Category: News

Title: An Atypical Orientalist?

by Steven Gertz

Nadia Abdulhadi-Sukhtian, wife of CCAS Board Member Ghiath Sukhtian, has carefully translated the work of a German Orientalist, Gustaf Dalman (1855-1941), who defies mainstream notions about Orientalist scholarship.

In the introduction to her two-volume English translation of Dalman’s “Work and Customs in Palestine” published this year by Dar Al Nasher in Ramallah, Palestine, Abdulhadi-Sukhtian writes that while Dalman’s “main aim was to shed light on the biblical and post-biblical past of Palestine” (a typical goal of Orientalists), he also “studied the daily activities and customs of the Arab population of Palestine.” She goes on to observe that not only did he describe in his work Palestinian customs and beliefs but that he also studied “their environment and everything connected to it.” For this purpose, he “combined anthropology, comparative religion, music, and biblical scholarship with geography, geology, botany, astrology, meteorology, and zoology into a ‘Universalwissenschaft’ (universal science).” Dalman’s work is organized around the four seasons, and considers such topics as the popular calendar, weather patterns, kinds of vegetation, agriculture, and religious holidays and feasts in Palestine.

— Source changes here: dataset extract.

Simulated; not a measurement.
{"formula": "CaGa2O4", "space_group": "P2_1/c", "property": "pair of antisites", "of": {"defect": "Ca and Ga on each other's sites", "ends_as": "another defect, in which an exchanged atom lies far from the site that it was given", "charge": 0}, "method": {"name": "r²SCAN supercell, relaxed in a fixed cell", "program": "dft", "known_error": "It wasn't checked against measurement; in our tests larger cells changed it by up to 0.52 eV, and may change it by more where the two atoms aren't neighbours or leave their sites."}, "notes": ["Two nearby atoms of unlike elements, from among Ca and Ga, were exchanged in a supercell of 112 atoms that repeats every 11.9 Å, and all atoms were relaxed in the fixed cell.", "Only the neutral defect was calculated, though in a crystal with a gap a charged one may cost less.", "An element's sites are numbered in the order in which the structure lists them.", "The remaining notes are on the crystal's structure and ground state.", "The gap in r²SCAN is typically 20 to 30% too narrow, by our tests."], "caution": "Some of these results are doubtful; see the notes after them.", "values": {"energy_to_exchange_two_nearby_atoms_eV": 2.81}, "structure": {"cell": {"a": 7.967, "b": 8.807, "c": 10.588, "beta": 94.86}, "sites": [["Ca", "4e", -0.0009, 0.2127, 0.1297], ["Ca", "4e", 0.4615, 0.236, 0.1468], ["Ga", "4e", 0.1749, 0.554, 0.1392], ["Ga", "4e", 0.2356, 0.059, 0.3698], ["Ga", "4e", 0.2898, 0.6096, 0.6177], ["Ga", "4e", 0.3011, 0.0951, 0.8907], ["O", "4e", 0.029, 0.5285, 0.825], ["O", "4e", 0.1362, 0.7426, 0.0702], ["O", "4e", 0.2085, 0.0703, 0.044], ["O", "4e", 0.2317, 0.2454, 0.2856], ["O", "4e", 0.2753, 0.0848, 0.5411], ["O", "4e", 0.2752, 0.587, 0.303], ["O", "4e", 0.3723, 0.5633, 0.7819], ["O", "4e", 0.4871, 0.6639, 0.5525]], "relaxed_in": "r²SCAN", "starting_structure": "a measured one from the Crystallography Open Database"}, "ground_state": {"method": "r²SCAN", "program": "dft", "energy_above_hull_meV_per_atom": 1, "magnetic_order": "none"}, "notes_on_the_results": {"notes": ["The cheapest pair is Ca2–Ga2 (3.46 Å), whose exchange takes 2.81 eV.", "The exchanged Ca ends 1.3 Å from the site that it was given, so the energy is that of what the swap turns into, and not of a plain pair of antisites. The distances that shorten by 0.4 Å or more, to under 3.6 Å, are 1 Ca–O from 2.96 to 2.32 Å, 2 Ga–O from 2.34 to 1.90 Å, 1 Ga–O from 2.44 to 1.89 Å, 1 Ca–O from 3.04 to 2.45 Å, 1 Ca–O from 4.13 to 2.48 Å, 1 Ca–O from 3.35 to 2.50 Å and 14 more, which may include new bonds. In all, 2 Ca, 1 Ga and 2 O move by 0.6 to 1.3 Å.", "The crystal's gap in r²SCAN is 3.79 eV, and the swap leaves 2.0 electrons in it, about 0.4 eV above the valence band, and 2.0 electrons in it, about 0.7 eV above the valence band. Further filled levels lie up to about 0.2 eV above the valence band.", "One Ca lies 6.6 Å away, about as far as the supercell reaches, yet its bond to one O, which is 4.3 Å from the defect, goes from 2.49 to 2.37 Å. So the distortion may be that of the defect and its copies together, and a lone one's may differ. A learned potential (PET-OMat) gave DFT its first guesses, and found no other low minimum by pushing the atoms around this pair, leaving aside any in which it goes back. Also relaxed: Ca2–Ga2 (3.74 Å), 0.04 eV higher; Ca1–Ga3 (3.67 Å), 0.07 eV higher; Ca2–Ga3 (3.34 Å), 0.07 eV higher; Ca1–Ga3 (3.46 Å), 0.08 eV higher; Ca2–Ga4 (3.33 Å), 0.09 eV higher; Ca1–Ga4 (3.89 Å), 0.16 eV higher; Ca2–Ga3 (3.73 Å), 0.23 eV higher; Ca2–Ga4 (3.15 Å), 0.28 eV higher; Ca1–Ga1 (3.31 Å), 0.29 eV higher; Ca1–Ga1 (3.69 Å), 0.30 eV higher; Ca2–Ga4 (3.52 Å), 0.36 eV higher; Ca1–Ga4 (3.78 Å), 0.42 eV higher; and 6 more. A further pair was relaxed only with that potential, which puts Ca1–Ga2 (3.58 Å) higher, though it can misrank them."]}, "run_times": {"this_property": ["The learned potential PET-OMat, relaxations of a supercell with an antisite pair (112 atoms, 20 defect positions): 4.2 min on 16 vCPUs (AMD EPYC).", "r²SCAN relaxation in a fixed cell, 20 runs (112 atoms, 9 k-points): from 82 s (6 steps) to 3.8 min (7 steps) on 16 vCPUs, summing to 42 min.", "r²SCAN single point, 46 runs: from 16 s (56 atoms, 24 k-points) to 4.0 min (112 atoms, 9 k-points, spin-polarised) on 16 vCPUs, summing to 88 min.", "Together these used 36 vCPU-hours.", "Its runs, timed or not, include those on the perfect crystal."]}}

Abdulhadi-Sukhtian discovered this work through the late Dr. Kamel Asali during a lecture he gave at the Goethe Institute in Amman, Jordan. Inspired to translate it for English speakers, Abdulhadi-Sukhtian traveled to the institute that bears Dalman’s name at the University of Greifswald on the coast of northeastern Germany. The Gustaf Dalman Institute, she writes, “includes a museum consisting of various original Palestinian agricultural tools, Palestinian traditional dress, a herbarium with over 2,000 items, musical instruments, coins, weights, stones, wooden branches, and glass and metal objects.” She notes that the institute is in the process of digitizing these items, which can be viewed on the university’s website. She also mentions that the German Protestant Institute of Archeology in Jerusalem and the Environmental Education Center in Beit Jala still house a part of the collections that Dalman did not take back with him to Germany.

Abdulhadi-Sukhtian’s portrayal of Dalman seems a far cry from Edward Said’s depiction of the British and French Orientalists who, like Edward Lane, “disengaged” from Arab life in order to scientifically study the Orient. On the contrary, Abdulhadi-Sukhtian portrays the work of a scholar thoroughly engaged with his surroundings. It should be noted that Said reproached himself in the introduction of his Orientalism for not taking proper account of the work of German Orientalists. Abdulhadi-Sukhtian, it would seem, is helping to address that oversight.

Abdulhadi-Sukhtian has done the public a tremendous favor in unearthing a wealth of environmental data about Palestine near the turn of the twentieth century, and making available to the English-speaking world a work that merits further study.

Steven Gertz is the Multimedia and Publications Editor at the Center for Contemporary Arab Studies.